To override options chosen with setOption(), call the parse function with an optional second argument, an object whose keys and values override the existing options. Example:

G.parse( 'text', { collapseBranches : true } );

More Examples

In addition to the brief examples shown in this file, the test suite in the source code repository is (naturally) a large set of examples of how the module works.

WebWorker API

This section assumes that you have read and understood the API for the non-WebWorker use of the module, as given in the previous sections. It also assumes that you've read the getting started section so that you know how to import this module into a WebWorker.

Assuming you've created a worker W as in that section, you can then interact with it through five types of messages.

Create a new parser

W.postMessage( [ "newParser", "name here", "start token here" ] );

This creates a new parser keyed by the given name, with no tokenizer, overwriting any old one with the same name.

Example:

W.postMessage( [ "newParser", "math expressions", "term" ] );
// No rules in this parser yet, just the parser itself.

Add a token type

W.postMessage( [ "addType", "parser name", "string of token regexp",
                 "optional string of transform function code" ] );

This adds a token type to the parser's tokenizer. If the parser does not yet have a tokenizer, this first creates a new one.

When adding a type to a tokenizer (as documented above) we normally provide the regular expression for recognizing that token. But regular expressions cannot be passed to WebWorkers, and so just their source as a string should be passed instead. See the example below.

Token types can come with an optional transform function to be applied to any token recognized of that type. That fourth parameter is optional and may be omitted from the form shown above. If present, it should be the string representation of the function, so it will survive passage to the WebWorker. See the example below.

Example:

whiteSpaceRegExp = /\s+/;
deleteWhiteSpace = function () { return null; }
W.postMessage( [ "addType", "math expressions", whiteSpaceRegExp.source,
                 String( deleteWhiteSpace ) ] );

Add a grammar rule

W.postMessage( [ "addRule", "parser name", "category", sequences... ] );

This adds one or more rules to the parser. Sending a message of this type leads directly to function calls of addRule() as documented above.
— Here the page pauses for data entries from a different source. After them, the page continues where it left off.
First-principles data

Ti3Se5S, atomically thin sheet, in-plane ε_xx = ε_yy = +1.5% by r2SCAN meta-GGA -> DOS within ~0.2 eV of E_F 0.125 states/eV per atom
ordered Sn0.5Ge0.5Te (R-3m), under biaxial strain of -1% in the (11-20) plane by DFT (PBEsol) -> E(ε) − E(0) 2.046 meV atom⁻¹, average in-plane normal stress (+ tensile, − compressive) -1.156 GPa
Ti3GeO8 (Pm) by DFT (PBEsol) -> theoretical lowest direct bandgap 3.070 eV
SnPbSi2Ge4 (Fmm2), under biaxial strain of -4.5% in the (001) plane by PET-MAD-S 1.6 (machine-learned potential) -> average volume per atom 24.5 Å³/atom
Ge2BiSb3Te8 (Cm), 1 GPa by MACE-MPA-0 (machine-learned potential) -> average volume per atom 30.1 Å³/atom
La3GdPt4Bi4 (P-43m), +1.5% uniaxial strain parallel to [001] by MACE-MPA-0 (machine-learned potential) -> E(ε) − E(0) 1.742 meV atom⁻¹, σ (uniaxial, tension positive) 1.312 GPa
ordered In0.75Ga0.25N (P-43m) by PET-OMAD-S (machine-learned potential) -> bulk modulus 141 GPa
wurtzite gallium monoarsenide by DFT (PBEsol) -> speed of sound (shear waves, polycrystal) 2.841 km/s, Debye temperature (elastic) 331.7 K; vs measured: GaAs (F-43m): transverse speed of sound = 3.35 km/s (300 K); GaAs (cubic, F-43m): Debye temperature = 344 K
In3GaTe4 (I422), +0.75% biaxial strain in the (001) plane by DFT (PBEsol) -> E(ε) − E(0) 0.477 meV atom⁻¹, average in-plane normal stress (+ tensile, − compressive) 0.375 GPa
cubic barium zirconium oxide, under biaxial strain of +3% in the (001) plane by AM05 -> theoretical band-gap energy 2.91 eV; vs measured: unstrained BaZrO3 (cubic perovskite, Pm-3m): band gap = 5.3 eV
antimony(III) iodide, atomically thin sheet, in-plane ε_xx = ε_yy = -1.6% by HSE06@PBE -> theoretical lowest direct bandgap 2.991 eV
ordered HfS0.5Se1.5 (P3m1), under biaxial strain of -1.5% in the (0001) plane by PBE+D3(BJ) (remark: doubtful: the gap is so narrow that the bands may be crossed or inverted) -> theoretical band-gap energy 0.04 eV; vs measured: unstrained HfS0.5Se1.5 (alloy, P-3m1): band gap = 1.35 eV (300 K, optical absorption edge)
FeCoNiAl (P4mm), applied [100]–[001] shear of +3% by DFT-LDA -> net magnetic moment μ 1.13 μB per atom
LuBi2O4Cl (P4/mmm) by DFT (PBE) -> average volume per atom 17.3 Å³/atom; vs measured: volume = 16.18 Å³/atom (diffraction)
InCu7O4 (C2/m) by HSE06 hybrid DFT -> theoretical band-gap energy 1.08 eV
Fe3Co2Ni7 (Pmm2), +2.4% biaxial strain in the (001) plane by MACE-MPA-0 (machine-learned potential) -> E(ε) − E(0) 9.127 meV atom⁻¹, average in-plane normal stress (+ tensile, − compressive) 5.126 GPa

Computed values

## 3R-AgRhO2
r2SCAN+rVV10 results
computed band gap: 0.8 eV
measured: optical gap = 1.7 eV (the onset of absorption, at an unstated temperature, by diffuse reflectance, on a powder in KBr)

## lithium titanium oxide (Li2Ti2O5) in Ccc2, #37
hybrid DFT (HSE06) results
computed band gap: 5.6 eV

## potassium tin chloride (KSnCl3) in P21/m, #11
hybrid DFT (HSE06) results
computed band gap: 3.6 eV

## Cs3Ca2H4F3 in I4/mmm, #139
r2SCAN+rVV10 results
computed band gap: 4.0 eV

## thallium strontium chloride (Tl3SrCl5) in Cm, #8
r2SCAN+rVV10 results
computed band gap: 3.4 eV

## KNa2PS4 in Pmn21, #31
r2SCAN+rVV10 results
computed band gap: 3.3 eV

## orthorhombic KNbO3
hybrid DFT (HSE06) results
computed band gap: 3.4 eV

## 2H beta-GaSe
hybrid DFT (HSE06) results
computed band gap: 1.9 eV
measured: band gap = 1.98 eV (295 K, optical absorption)

## actinium silver oxide (AcAgO2) in R-3m, #166
r2SCAN+rVV10 results
computed band gap: 2.9 eV

## cesium lanthanum molybdenum oxide (CsLaMo2O8) in P4/nnc, #126
DFT (r2SCAN) results
computed band gap: 4.3 eV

First-principles data

r2SCAN+D3(BJ) run on AlGa2BNP3 (space group Pm) finished: enthalpy of formation = -0.47 eV per atom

Simulation summary

With LC-ωPBE, we obtain for PtSe2 (space group No. 164) (geometry: r2SCAN) a calculated least direct gap of 5.48 eV.
Calculations on BaTiSi3O9 (space group No. 188) (geometry: r2SCAN) with RPA yield a bulk modulus of 122 GPa. Measurements on it find a bulk modulus of 117.9 GPa (benitoite, low-pressure hexagonal, single crystal, single-crystal X-ray diffraction compression).
With r²SCAN0, we obtain for chalcopyrite CuInSe2 (space group I-42d) a formation energy of -0.70 eV per atom. Experimentally, it has a formation enthalpy of -200 kJ/mol.
Calculations on tetragonal Ni3P with r²SCAN+rVV10 yield a cohesive energy of 5.02 eV per atom.
With G0W0@HSE06, we obtain for Bi2O2Se (space group No. 139) (geometry: r2SCAN) a calculated band gap of 1.36 eV.
Calculations on Gd4GaSbS9 (space group No. 41) with PBE+D3 yield a calculated band gap of 1.66 eV. In experiments on it, the band gap is 2.41 eV (orthorhombic).
With HSE06 hybrid DFT, we obtain for In4(P2S6)3 (space group No. 14) a formation energy of -0.44 eV per atom.
With r²SCANh, we obtain for demicheleite-(I) (BiSI) (space group Pnma) a formation energy of -0.48 eV per atom. As measured, it has a formation enthalpy of -120 kJ/mol, or -0.42 eV per atom (at 298 K, by electromotive force measurements).
Calculations on K2ReH9 (space group No. 189) with r²SCAN0 yield a volume of 11.9 Å³ per atom. In experiments on K2ReH9 (P-62m), the volume is 12.30 Å³/atom (diffraction).
Calculations on W5B21 (space group No. 176) with AM05 yield an isotropic shear modulus of 254 GPa, an isotropic Young's modulus of 593 GPa and an isotropic Poisson's ratio of 0.169.
With DFT (PBE), we obtain for zircon-type LuVO4 (space group No. 141) a lattice constant a of 7.105 Å and a lattice constant c of 6.259 Å. In the lab, it shows a = 7, c = 6.21 Å (ZrSiO4 type).
With PBE+D3, we obtain for Cs3Bi2Br9 (space group No. 164) a volume of 38.9 Å³ per atom. As measured, it has a volume of 38.79 Å³/atom (diffraction).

Thus you can structure your sequences the same as in calls to addRule(), except for the following change.

Because regular expressions cannot be passed to WebWorkers, we modify the convention for the sequences.

  • Where you would have represented a category by a string containing its name "cat" you now represent it by a string containing its name, plus the prefix to show that it is a category, "c:cat".
  • Where you would have represented a terminal by a regular expression that matches the terminal /fo+/, you now represent it by a string containing the regular expression's source, plus the prefix to show that it is a terminal, "t:fo+".

Example:

W.postMessage( [ "addRule", "math expressions", "integer", "t:-?[0-9]+" ] );

Parse text using a parser defined earlier

W.onmessage = function ( event ) {
    console.log( "Heard back from the worker with this:", event.data );
}
W.sendMessage( [ "parser name", "text to parse" ] );

This instructs the worker to parse the given text with the named parser, which must have been defined earlier by messages of the "newParser", "addType", and "addRule" types.

The results are posted back to the main thread using postMessage() from within the worker thread, and thus the onmessage handler must be implemented, as shown in the example code above. The data in the event will be an array containing all valid parse trees for the given text in the grammar of the named parser.

The trees are represented as nested JavaScript arrays whose first ("head") elements state the grammar categories contained in the grammar. For example, one parse tree might look like the following. (Keep in mind that even if this were the only valid parse tree, it would still be wrapped in another array to show that it was the one valid parsing of the given text.)

[
    "sum",
    [ "integer", "5" ],
    [ "product", [ "integer", "6" ], [ "variable", "x" ] ]
]

If you choose not to have the module do tokenization for you, you can just not send any messages of the "addToken" type, and then pass an array of tokens in place of the string of text to parse.

Example:

var textToParse = "12-6/x";
W.onmessage = function ( event ) {
    console.log( "The valid parse trees for", textToParse, "are:" );
    if ( event.data.length == 0 )
        console.log( "(none)" );
    else
        for ( var i = 0 ; i < event.data.length ; i++ )
            console.log( (i+1) + ":", event.data[i] );
}
W.postMessage( [ "parse", "math expression", textToParse ] );

Delete an old parser

W.postMessage( [ "deleteParser", "name here" ] );

Lets the worker reclaim memory by discarding parsers about which no further messages will be passed.

Example:

W.postMessage( [ "deleteParser", "math expression" ] );